BRIEF → List every distinct name written entirely in capital letters in the text on feature fusion during upsampling, in order of first appearance.

TEXT BLOCK →
_____
In summary, existing feature fusion approaches during upsampling can be broadly categorized into two paradigms: kernel learnability and sampling coordinate optimization. The former enhances representational capacity by learning convolution kernels but generally lacks spatial adaptability; the latter improves feature alignment via offsets or attention, yet still struggles to reduce intra-class conflict and precise boundary information. A comparative analysis with several major methods has been elaborated. For instance, while CARAFE achieves general content-aware upsampling through predicted kernels, our proposed GCS introduces similarity-driven kernel selection specifically designed for low-frequency smoothing, establishing a dedicated mechanism that fundamentally differs in both purpose and implementation for handling intra-class conflicts. Similarly, whereas adaptive filtering techniques are typically applied in general image processing, our ALFU implements task-specific adaptive multi-kernel smoothing for feature consistency in dense prediction tasks. The integration of three scalable kernels with the GCS mechanism represents a significant architectural advancement. The proposed Adaptive High–Low Frequency Collaborative Auxiliary Feature Alignment Network approaches the problem from a frequency-domain perspective, combining low-frequency dynamic smoothing with high-frequency edge enhancement. This integrated design aims to further alleviate both intra-class inconsistency and boundary blurring issues in feature fusion.
_____
INFORMATION PROVIDED →

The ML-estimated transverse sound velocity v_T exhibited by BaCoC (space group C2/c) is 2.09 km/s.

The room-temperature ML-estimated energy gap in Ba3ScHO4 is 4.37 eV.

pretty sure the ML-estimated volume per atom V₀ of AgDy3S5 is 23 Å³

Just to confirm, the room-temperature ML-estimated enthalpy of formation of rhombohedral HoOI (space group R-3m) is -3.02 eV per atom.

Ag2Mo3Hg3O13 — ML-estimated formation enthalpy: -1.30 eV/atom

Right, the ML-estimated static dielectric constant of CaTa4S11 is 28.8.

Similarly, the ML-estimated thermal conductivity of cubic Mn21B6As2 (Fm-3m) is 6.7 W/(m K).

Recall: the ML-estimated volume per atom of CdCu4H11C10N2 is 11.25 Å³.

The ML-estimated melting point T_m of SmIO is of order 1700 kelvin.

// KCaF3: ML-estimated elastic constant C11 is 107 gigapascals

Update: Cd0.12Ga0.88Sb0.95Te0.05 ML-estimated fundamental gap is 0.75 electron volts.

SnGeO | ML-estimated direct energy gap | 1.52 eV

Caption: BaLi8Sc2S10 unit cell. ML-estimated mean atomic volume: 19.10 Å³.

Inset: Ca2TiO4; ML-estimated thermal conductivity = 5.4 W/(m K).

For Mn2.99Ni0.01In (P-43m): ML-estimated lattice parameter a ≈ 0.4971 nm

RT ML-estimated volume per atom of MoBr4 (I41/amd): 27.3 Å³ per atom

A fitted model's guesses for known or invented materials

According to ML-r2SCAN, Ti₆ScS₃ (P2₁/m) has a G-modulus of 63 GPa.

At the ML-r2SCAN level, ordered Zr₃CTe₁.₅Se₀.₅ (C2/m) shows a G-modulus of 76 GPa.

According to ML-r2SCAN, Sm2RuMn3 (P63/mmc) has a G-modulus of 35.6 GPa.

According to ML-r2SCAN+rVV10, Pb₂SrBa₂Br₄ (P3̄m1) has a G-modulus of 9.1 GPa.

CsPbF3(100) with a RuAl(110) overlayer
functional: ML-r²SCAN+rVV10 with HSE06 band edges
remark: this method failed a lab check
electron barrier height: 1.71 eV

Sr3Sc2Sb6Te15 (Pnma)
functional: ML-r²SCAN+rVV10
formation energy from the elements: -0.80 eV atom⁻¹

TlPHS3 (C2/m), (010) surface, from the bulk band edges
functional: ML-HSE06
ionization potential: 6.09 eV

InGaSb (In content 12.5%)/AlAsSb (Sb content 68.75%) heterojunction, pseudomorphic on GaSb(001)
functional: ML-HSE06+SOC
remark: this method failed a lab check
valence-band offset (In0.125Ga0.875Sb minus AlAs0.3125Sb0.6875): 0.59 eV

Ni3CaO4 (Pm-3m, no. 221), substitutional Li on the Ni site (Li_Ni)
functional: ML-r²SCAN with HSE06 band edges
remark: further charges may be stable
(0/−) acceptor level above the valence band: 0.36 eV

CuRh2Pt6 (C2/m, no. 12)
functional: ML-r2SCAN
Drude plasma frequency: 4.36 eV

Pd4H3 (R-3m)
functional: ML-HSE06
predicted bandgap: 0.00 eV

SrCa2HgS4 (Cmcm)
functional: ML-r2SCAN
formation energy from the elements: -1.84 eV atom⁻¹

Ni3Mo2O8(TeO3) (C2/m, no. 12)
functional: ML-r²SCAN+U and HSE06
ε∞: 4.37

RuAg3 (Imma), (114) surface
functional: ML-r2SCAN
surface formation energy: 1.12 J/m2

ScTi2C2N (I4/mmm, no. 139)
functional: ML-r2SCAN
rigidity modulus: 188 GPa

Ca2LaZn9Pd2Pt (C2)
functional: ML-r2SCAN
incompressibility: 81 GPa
_____
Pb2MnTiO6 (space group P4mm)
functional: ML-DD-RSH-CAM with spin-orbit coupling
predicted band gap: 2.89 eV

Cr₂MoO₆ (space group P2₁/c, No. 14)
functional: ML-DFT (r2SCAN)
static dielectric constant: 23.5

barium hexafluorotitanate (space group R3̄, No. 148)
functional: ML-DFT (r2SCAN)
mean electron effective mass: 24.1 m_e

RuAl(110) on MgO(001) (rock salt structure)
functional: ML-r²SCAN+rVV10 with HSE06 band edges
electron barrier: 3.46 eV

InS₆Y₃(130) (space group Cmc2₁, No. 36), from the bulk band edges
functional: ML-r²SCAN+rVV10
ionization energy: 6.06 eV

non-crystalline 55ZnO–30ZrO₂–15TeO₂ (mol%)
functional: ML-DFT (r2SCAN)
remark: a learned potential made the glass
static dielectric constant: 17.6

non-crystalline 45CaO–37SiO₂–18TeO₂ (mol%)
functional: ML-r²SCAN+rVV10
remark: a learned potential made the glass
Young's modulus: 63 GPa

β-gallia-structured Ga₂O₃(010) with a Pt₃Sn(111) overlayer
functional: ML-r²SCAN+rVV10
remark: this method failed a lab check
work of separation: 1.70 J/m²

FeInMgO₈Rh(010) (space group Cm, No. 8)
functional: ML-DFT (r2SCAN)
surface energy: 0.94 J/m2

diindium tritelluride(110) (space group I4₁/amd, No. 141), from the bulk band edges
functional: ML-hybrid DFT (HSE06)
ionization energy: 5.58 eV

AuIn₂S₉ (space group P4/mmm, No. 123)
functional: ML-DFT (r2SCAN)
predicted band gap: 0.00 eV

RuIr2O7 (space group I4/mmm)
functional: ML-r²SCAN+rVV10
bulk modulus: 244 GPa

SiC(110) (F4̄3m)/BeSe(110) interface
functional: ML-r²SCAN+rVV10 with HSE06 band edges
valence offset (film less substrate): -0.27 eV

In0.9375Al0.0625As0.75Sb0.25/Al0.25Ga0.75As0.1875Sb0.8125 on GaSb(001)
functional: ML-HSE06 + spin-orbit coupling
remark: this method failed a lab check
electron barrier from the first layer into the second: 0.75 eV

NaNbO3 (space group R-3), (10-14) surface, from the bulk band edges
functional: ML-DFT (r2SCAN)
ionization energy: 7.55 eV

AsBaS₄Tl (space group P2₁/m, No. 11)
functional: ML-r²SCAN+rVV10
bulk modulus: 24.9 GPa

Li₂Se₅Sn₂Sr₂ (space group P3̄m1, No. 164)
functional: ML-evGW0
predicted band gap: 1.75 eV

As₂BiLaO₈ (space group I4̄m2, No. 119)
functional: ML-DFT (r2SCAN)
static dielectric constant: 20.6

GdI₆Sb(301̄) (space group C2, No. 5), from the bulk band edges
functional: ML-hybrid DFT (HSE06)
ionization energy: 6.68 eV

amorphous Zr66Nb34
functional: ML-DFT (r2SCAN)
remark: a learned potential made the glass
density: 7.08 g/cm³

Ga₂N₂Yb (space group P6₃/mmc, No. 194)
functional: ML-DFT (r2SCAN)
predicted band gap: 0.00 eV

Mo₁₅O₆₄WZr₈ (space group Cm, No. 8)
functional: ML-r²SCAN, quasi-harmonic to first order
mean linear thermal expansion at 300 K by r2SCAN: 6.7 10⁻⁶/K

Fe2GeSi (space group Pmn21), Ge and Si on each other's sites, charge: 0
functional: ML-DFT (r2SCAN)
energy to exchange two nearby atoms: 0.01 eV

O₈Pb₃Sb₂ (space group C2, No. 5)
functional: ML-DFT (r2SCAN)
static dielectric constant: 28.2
_____
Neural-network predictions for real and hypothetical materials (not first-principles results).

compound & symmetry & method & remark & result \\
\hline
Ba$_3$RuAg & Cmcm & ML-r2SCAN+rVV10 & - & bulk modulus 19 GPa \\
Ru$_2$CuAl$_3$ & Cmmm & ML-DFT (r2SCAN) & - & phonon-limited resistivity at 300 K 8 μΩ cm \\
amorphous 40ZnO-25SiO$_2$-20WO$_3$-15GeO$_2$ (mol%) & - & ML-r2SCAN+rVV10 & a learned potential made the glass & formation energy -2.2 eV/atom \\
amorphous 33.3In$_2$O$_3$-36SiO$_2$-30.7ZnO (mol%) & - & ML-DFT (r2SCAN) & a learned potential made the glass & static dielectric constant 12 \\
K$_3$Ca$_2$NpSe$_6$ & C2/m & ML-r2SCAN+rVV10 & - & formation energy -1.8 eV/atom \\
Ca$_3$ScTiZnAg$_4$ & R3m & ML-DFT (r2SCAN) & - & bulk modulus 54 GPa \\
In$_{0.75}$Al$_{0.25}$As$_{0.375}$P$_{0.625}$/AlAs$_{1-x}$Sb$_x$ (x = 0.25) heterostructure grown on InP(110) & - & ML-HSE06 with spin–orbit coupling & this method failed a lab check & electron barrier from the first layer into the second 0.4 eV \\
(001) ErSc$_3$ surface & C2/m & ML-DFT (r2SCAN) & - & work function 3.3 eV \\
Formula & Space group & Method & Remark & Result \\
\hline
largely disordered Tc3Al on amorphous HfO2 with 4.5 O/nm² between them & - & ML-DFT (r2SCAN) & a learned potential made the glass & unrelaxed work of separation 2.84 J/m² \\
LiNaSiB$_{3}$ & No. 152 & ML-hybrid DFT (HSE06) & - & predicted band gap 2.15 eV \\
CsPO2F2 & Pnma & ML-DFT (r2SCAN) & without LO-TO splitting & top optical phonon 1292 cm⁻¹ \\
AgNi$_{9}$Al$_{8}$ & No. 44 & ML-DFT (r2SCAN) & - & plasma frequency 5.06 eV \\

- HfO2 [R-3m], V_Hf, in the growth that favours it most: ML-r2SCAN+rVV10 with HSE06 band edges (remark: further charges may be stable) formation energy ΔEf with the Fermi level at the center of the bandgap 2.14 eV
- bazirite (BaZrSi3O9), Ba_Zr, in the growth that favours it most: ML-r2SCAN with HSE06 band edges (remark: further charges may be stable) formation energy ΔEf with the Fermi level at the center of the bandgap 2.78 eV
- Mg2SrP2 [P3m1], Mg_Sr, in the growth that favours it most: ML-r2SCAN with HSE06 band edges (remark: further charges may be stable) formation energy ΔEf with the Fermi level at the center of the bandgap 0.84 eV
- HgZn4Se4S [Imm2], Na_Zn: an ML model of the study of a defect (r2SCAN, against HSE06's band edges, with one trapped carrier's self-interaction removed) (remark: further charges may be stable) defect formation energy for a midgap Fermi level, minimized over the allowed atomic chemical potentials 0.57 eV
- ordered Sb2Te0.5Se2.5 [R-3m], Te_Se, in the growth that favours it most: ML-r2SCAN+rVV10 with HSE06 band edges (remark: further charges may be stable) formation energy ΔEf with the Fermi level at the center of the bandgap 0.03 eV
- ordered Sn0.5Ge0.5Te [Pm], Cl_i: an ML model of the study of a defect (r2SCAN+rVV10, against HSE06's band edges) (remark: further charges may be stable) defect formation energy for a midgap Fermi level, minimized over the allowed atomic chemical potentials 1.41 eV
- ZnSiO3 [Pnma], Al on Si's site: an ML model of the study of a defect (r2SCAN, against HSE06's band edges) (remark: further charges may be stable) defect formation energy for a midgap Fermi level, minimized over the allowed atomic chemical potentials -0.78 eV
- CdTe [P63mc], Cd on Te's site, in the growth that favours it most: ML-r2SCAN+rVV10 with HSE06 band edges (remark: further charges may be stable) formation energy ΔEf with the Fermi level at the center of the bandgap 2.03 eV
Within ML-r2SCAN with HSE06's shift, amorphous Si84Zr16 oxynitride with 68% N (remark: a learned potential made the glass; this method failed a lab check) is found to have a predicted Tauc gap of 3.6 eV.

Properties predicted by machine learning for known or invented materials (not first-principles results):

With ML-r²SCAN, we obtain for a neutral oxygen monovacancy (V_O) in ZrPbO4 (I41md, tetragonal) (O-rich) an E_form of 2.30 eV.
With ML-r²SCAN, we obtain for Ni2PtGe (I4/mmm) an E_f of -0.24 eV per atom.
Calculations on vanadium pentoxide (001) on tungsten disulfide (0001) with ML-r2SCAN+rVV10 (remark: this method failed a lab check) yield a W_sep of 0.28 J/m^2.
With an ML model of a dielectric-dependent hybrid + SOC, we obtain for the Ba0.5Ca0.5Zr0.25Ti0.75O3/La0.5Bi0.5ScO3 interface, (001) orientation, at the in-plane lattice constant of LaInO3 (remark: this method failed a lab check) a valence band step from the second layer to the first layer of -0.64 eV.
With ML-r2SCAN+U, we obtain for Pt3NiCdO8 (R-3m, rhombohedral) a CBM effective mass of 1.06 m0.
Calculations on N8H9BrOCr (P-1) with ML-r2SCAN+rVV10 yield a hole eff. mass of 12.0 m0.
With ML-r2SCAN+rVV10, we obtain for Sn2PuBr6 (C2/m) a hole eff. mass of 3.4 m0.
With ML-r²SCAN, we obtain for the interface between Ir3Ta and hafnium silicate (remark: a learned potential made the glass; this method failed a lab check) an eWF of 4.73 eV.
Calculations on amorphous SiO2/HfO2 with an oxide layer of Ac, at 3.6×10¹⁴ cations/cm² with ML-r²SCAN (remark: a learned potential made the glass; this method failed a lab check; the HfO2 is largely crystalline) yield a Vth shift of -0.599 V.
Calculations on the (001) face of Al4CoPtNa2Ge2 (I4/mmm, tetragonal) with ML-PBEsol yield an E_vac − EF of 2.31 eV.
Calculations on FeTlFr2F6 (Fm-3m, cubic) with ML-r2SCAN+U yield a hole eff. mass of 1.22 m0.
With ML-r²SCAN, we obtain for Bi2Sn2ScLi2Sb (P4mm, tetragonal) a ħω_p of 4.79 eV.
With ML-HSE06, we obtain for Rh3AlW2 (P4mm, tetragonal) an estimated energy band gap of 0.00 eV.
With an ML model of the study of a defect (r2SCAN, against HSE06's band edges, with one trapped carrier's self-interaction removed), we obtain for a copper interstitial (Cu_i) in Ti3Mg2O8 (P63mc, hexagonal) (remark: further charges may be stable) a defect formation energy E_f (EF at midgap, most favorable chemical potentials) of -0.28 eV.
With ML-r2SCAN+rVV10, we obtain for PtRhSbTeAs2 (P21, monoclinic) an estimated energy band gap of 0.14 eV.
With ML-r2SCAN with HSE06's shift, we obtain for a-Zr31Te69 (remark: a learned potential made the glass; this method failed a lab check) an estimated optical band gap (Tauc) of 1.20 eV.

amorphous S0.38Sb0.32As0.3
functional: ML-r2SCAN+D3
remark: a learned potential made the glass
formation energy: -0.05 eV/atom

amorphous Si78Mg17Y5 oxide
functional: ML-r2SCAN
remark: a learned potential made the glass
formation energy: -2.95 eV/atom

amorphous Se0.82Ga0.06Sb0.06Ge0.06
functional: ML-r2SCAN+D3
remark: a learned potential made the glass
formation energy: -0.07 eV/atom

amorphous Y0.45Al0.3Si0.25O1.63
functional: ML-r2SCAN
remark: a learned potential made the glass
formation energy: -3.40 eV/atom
_____
REPLY → CARAFE, GCS, ALFU